On 9 October 2011 17:13, Jim Pitman <pitman at stat.berkeley.edu> wrote:
[...]
>> > publisher/journal/volume/issue
>> > Especially if the publisher is a small professional society, the publisher level collection is very important: it establishes
>> > the identity of the society, and is a collection the society might be proud to host on its own website in association with BibSoup.
>> > Respect for such collections must be provided to accomodate the needs of publishers for recognition, and to engage them in contributing
>> > data to BibSoup.
>> > Each level in the publisher/journal/volume/issue hierarchy demands a metadata record, with attributes depending on level in the hierarchy.  It should be
>> > required that each such metadata record either contains the list of at least identifiers and human-readable titles of its children, or
>> > provides a pointer to such a list as a  BibJSON dataset, or both.
>>
>> Right, this sounds pretty complex :-)
>
> Actually no, it is very simple, and already accomodated by standard A&I service records.

I don't think it is -- as evidenced by some of this discussion below.

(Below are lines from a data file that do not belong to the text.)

Simulation summary

| crystal | space group | system | method | remark | result | experiment |
|---|---|---|---|---|---|---|
| NaAlSi | P4/nmm | -2% biaxial strain in the (001) plane | PET-OMat-S (machine-learned potential) | - | wavenumber of the lowest-lying optical phonon at the Brillouin zone centre (negative if imaginary) 119.2 cm^-1 | - |
| Zr6GaAl | P-6m2 | - | HSEsol | - | density of electronic states g(E) within roughly 0.2 eV on either side of the Fermi level 0.603 states/eV per atom | - |
| In4CuAg | C2/m | - | DFT (PBEsol) | doubtful: it relaxed to a cell whose proportions differ from the given one's by over 8%; without LO-TO splitting | ω_max(Γ) 160 cm^-1 | - |
| nitrogen | C2221 | at a pressure of 1 GPa | HSE06+D3 | - | lattice parameter b 5.942 angstrom; density ρ 1.277 g/cm^3; nearest-neighbor distance averaged over all atoms 1.102 angstrom; distance from nitrogen to the closest atom in its first coordination shell 1.102 angstrom; maximum first-shell bond length around nitrogen 1.102 angstrom; volume strain ε_V -14.00 % | N (solid) at ambient pressure: density = 1.03 g/cm³ (solidified gas) |
| Ca2Ir3As4 | P4mm | -0.75% uniaxial strain along [001] | TM | doubtful | density of electronic states g(E) within roughly 0.2 eV on either side of the Fermi level 0.398 states/eV per atom | - |
| NiAgF4 | P21/c | ferromagnetic alignment | hybrid DFT (HSE06) | - | net spin moment 0.17 μ_B/atom | - |
| Nb2CSe2 | P-3m1 | - | HSE06+D3(BJ) | - | calculated band gap 0.00 eV | - |
| PdSnBiSb | Pm | - | MACE-MPA-0 (machine-learned potential) | doubtful: it relaxed to a cell whose proportions differ from the given one's by over 8%; without LO-TO splitting | ω_max(Γ) 185 cm^-1 | - |
| NbFePd4 | Cmmm | - | MACE-MPA-0 (machine-learned potential) | - | V/N 15.1 Å³ per atom | - |
| Mo2NbTa | Pmmm | (010) in-plane biaxial strain of -3% | hybrid DFT (HSE06) | - | density of electronic states g(E) within roughly 0.2 eV on either side of the Fermi level 0.587 states/eV per atom; Fermi-surface average of v_F 7.380 10⁵ m/s; ΔE vs. the undeformed cell 29.29 meV atom⁻¹; mean in-plane stress (negative in compression) -10.22 GPa | - |
| C3H3BrO2 | Cmc21 | at 3 GPa | r2SCAN+D3(BJ) | - | harmonic mean of the directional hole effective masses 2.916 m_e; median optical transition energy 8.630 eV | - |
| Ga2ZnIr2Co2Fe | P4mm | - | hybrid DFT (HSE06) | - | net spin moment 0.74 μ_B/atom | - |
| Al5GaInP7 | R3m | - | DFT (r2SCAN) | - | calculated smallest direct gap 1.898 eV | - |
| SnAg3Pd12 | P4/mmm | - | MACE-MPA-0 (machine-learned potential) | - | B_0 129 GPa | - |
| Ni5Mn | P-62m | (0001) in-plane biaxial strain of -1.5% | MACE-MPA-0 (machine-learned potential) | - | V/N 11.0 Å³ per atom | - |
| Nb3Co2RuSi3 | P3m1 | - | DFT (r2SCAN) | - | density of electronic states g(E) within roughly 0.2 eV on either side of the Fermi level 0.663 states/eV per atom | - |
Simulation summary

| Crystal | Symmetry | Theory | Colour CIELAB (L*) | Colour CIELAB (a*) | Colour CIELAB (b*) | Colour CIELAB (C*) |
|---|---|---|---|---|---|---|
| Sn2Ni9W | P4/mmm | DFT (r2SCAN) | 81 | 2 | 0.00 | 2 |
| Pd3SbAs | C2/m | DFT (r2SCAN) | 82 | 1 | 6 | 6 |
| InAgPdNi | F-43m | DFT (r2SCAN) | 82 | 0.00 | 7 | 7 |
| Sr3Au4Zn2 | C2/m | DFT (r2SCAN) | 79 | 1 | 0.00 | 1 |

>> I strongly suggest sitting down and writing out in detail the user stories here using our existing
>> spreadsheet (or creating a new document). Doing user stories would also focus us on what people actually want to do rather than focusing
>> on the details of the modelling which would come out of the user stories rather than the other way round).
>
> No problem there, and I can provide 3 basic user stories immediately.
>
> 1) Provide and maintain  a decent index of the IMS/Bernoulli open access electronic journals.  There are 5 of them, split 2/3 by technical
> structure of currently available metadata. I have made tentative starts at work on this.
>
> 2) Same for all IMS/Bernoulli journals, which are semi-open,  meaning the content is open if you know where to look for it, but otherwise
> somewhat hidden.
>
> 3) For these journals, provide a citation index, meaning a complete list of items cited in the reference lists of these journals, with some
> effort at deduplication of items.
>
> Each of these exercises provides  us with multiple examples of collections. Among the more interesting and novel collections are e.g.
> "All articles ever cited in the Annals of Probability", "All articles ever cited in IMS Journals" and the same for books or other types.
> Some of these collections may be defined programmatically, e.g. by queries in some QL, but they still deserve a metadata record saying what
> the queries mean and enabling a user to browse around such collections and know what they are looking at.
> This is very close to the issue of providing metadata records for every query to BibSoup. I think this is required, and that some queries may
> be dignified by a higher standing than others. Those with higher standing should aquire more attributes as collections.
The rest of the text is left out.